At our last Conversations on Social Marketing session Greg Cowal spoke about his company’s [GSP] efforts to assist Proctor and Gamble in reaching ‘the next billion’ – mostly poor women living in developing countries. In Mexico, where he is implementing the Golden Stores project, 620,000 changarros or ‘Mom & Pop’ grocery stores account for 65% of all purchases of fast moving consumer goods (FMCG). The Wall Street Journal has described these ‘high frequency’ stores where the average customer shops at least 4-5 times a week as: Crammed with food and a hodgepodge of household items, these retailers serve as the pantries of the world’s poorest consumers for whom money and space are tight. P&G saw the need to penetrate this market segment with its products in a consistent way.

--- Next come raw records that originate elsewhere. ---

Simulation summary

[MACE-MPA-0 (machine-learned potential)] Cu₂Ag intermetallic (Cmcm): lowest optical phonon at the zone centre (negative if imaginary) = 73.99 cm⁻¹
[PBEsol] B20 PtAl, uniaxial strain ∥ [111]: +1.2%: lowest optical phonon at the zone centre (negative if imaginary) = 97.07 cm⁻¹
[LDA] SrAlSnH (P3m1): lowest optical phonon at the zone centre (negative if imaginary) = 115.7 cm⁻¹
[PET-OMat-S (machine-learned potential)] Cu2Ag5 (C2/m): lowest optical phonon at the zone centre (negative if imaginary) = 65.25 cm⁻¹
[r²SCAN] ordered Cd₀.₄Hg₀.₄Zn₀.₂Se (Cm), -1.5% (001) biaxial strain: lowest optical phonon at the zone centre (negative if imaginary) = 17.34 cm⁻¹
[PBEsol] delta′-niobium nitride: lowest optical phonon at the zone centre (negative if imaginary) = 178.3 cm⁻¹, resistivity from phonons at 300 K (in the basal plane) = 15.86 μΩ cm, resistivity from phonons at 300 K (along c) = 12.72 μΩ cm, electron-phonon coupling constant λ = 0.186, electrons' mean free path at 300 K = 15.44 nm [experimental value: NbN (Fm-3m): electron–phonon coupling constant 0.906 (by McMillan's formula); NbN (cubic, Fm-3m): resistivity 58 μΩ cm]
[PBEsol] ordered ZnS₀.₆Se₀.₂Te₀.₂ (R3m), under biaxial strain of +3% in the (101̄0) plane, other dimensions fixed: lowest optical phonon at the zone centre (negative if imaginary) = 37.22 cm⁻¹
[PBEsol] ordered Mg₀.₄Cd₀.₆Se₀.₂Te₀.₈ (R3m), +2.4% (101̄0) biaxial strain: lowest optical phonon at the zone centre (negative if imaginary) = 21.09 cm⁻¹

The project is part ethnographic research where the project staff live with these retail owners in their own homes for a month or more to get a deep understanding of their lives and how running a retail operation works (or doesn’t) for them. Next comes a store detailing and merchandising program that identifies highly visible shelf space and turns it into a P&G showcase of their brands. It is a staff intensive program that is largely managed through cell phones and GPS systems. Regular follow-up by staff and retailer education and support programs centered on running a more successful business round out their activities. It is a clear demonstration of how successfully marketing FMCG to consumers can ultimately depend on how well your brands are marketed to the retail owners (people critical to success) and at the point-of-purchase.
These shops are family owned and most members participate in one way or another – the opposite to this is where one member wants or needs to have an extra income.
They are not good at managing their income or budgets.
They live on a day to day basis.
A changarros' life span is 3 to 5 years.
The owners are not good at changes or modernization.
They do not trust or use banks.
The idea of someone coming into their store and changing their layout was - and still is - a work in progress.
In the end, what has been our major success has been the SERVICE provided to them.